Situated in Khuldabad village, about 25 kilometres away from Aurangabad lies the Tomb of Aurangzeb, the grave of the sixth and the last Mughal Emperor, Muhi-ud-Din Muhammad, famously known as Aurangzeb. Unlike several grand tombs built in the memory of Mughal Emperors, the Aurangzeb Tomb is an unmarked grave at the Dargah of his spiritual guru, Sheikh Zainuddin. It is said that it was Aurangzeb's wish to be buried near the dargah. This is a quaint historical site which is visited by people who are keen to explore the history of the grave.

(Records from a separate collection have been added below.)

First-principles data

GGA-PBE run on Cs₂PtAuF₆ (Fm3̄m) finished: ΔHf = -1.70 eV atom⁻¹
RPBE run on Y₂MnCoPb₂ (P4̄m2) finished: theoretical band gap Eg = 0.00 eV
WC run on cubic Heusler Mn₃Ga, FM finished: V/N = 11.4 A^3/atom
PW91 run on CdZnTi₂O₆ (R3) finished: effective mass of electrons = 2.83 m_0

Formula  Space group  System  Method  Remark  Result
ScCu8Sn3  #156  -  DFT (r2SCAN)  -  lattice constant a 4.995 Å; lattice constant c 8.308 Å
Nb3Au2  I4/mmm  Li substituting for Au, 1 in 10  DFT (r2SCAN)  -  substitution energy 0.52 eV
SrSc4Zn5(110)  #123  film 9.6 angstroms in thickness  hybrid DFT (HSE06)  doubtful: it includes the strain energy of another functional's geometry  surface energy 1.11 J/m²
wurtzite-stannite Ag2ZnSiS4(010)  -  film 13.8 angstroms in thickness  r2SCAN+SOC  -  ionization potential 5.47 eV
CdSnZnO3  P21/m  (010) surface, 4.4 Å film  DFT (LDA)  doubtful: it includes the strain energy of another functional's geometry  surface energy 0.91 J/m²
Ga5AlP3As3  #156  neutral As monovacancy (V_As) (site 1 of 3), 36 atoms per supercell  EV93  -  largest spin moment on one atom 0.127 μB
rhombohedral perovskite BiAlO3  -  P-on-Al substitution (P_Al), 1 out of 8  DFT (r2SCAN)  -  calculated widest gap near the Fermi level 1.710 eV; calculated gap between filled and empty levels 1.710 eV
Ni2AuSn4(10-11)  #166  film 10.9 angstroms in thickness  DFT-PBEsol  -  surface energy 0.88 J/m²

It was the dying wish of Aurangzeb to be buried at Khuldabad. It is believed that he commissioned his own grave by knitting caps and copying the Quran during his last days. The Tomb of Aurangzeb is a simple grave with no ceiling and nothing that denotes the grandeur of an emperor. A British Statesman, Lord Curzon, tidied the place with marble as a mark of respect for the Emperor. It is always covered with a plain white sheet of fabric and sometimes, visitors offer flowers to him.

More on Tomb of Aurangzeb


In the late 1600s, after the Mughal Empire expanded its reign to South India till Golconda, a downfall had begun due to continuous wars and battles that lead to the loss of hundreds of thousands of human lives and an insane amount of money. The expenses, that also included wasteful indulgences, drove the Mughal Empire to bankruptcy. At the end of his life, the emperor went through a period of introspection and guilt, and as per his instructions, a simple funeral and his burial were carried out at Khuldabad where he has purchased the burial ground. It is said that the entire expense did not cross INR 15/- at that time.

After the funeral, Aurangzeb was given the title of Khuld-Makan which means the one whose abode is an eternity. A wooden porch with Persian inscriptions was erected all around the tomb over a platform. But, because of its simplicity, the tomb was sort of left unmarked. Around the mid-1700s, a British Statesman, Lord Curzon, discovered the tomb and built a white marble encasing and flooring around it. The simple yet elegant structure that we get to see today, is an open-air tomb with a domed portico, open ceiling and screens of marble with Jali work. A large piece of marble with inscriptions that contain Aurangzeb’s complete name with his title can also be seen in one corner around the tomb.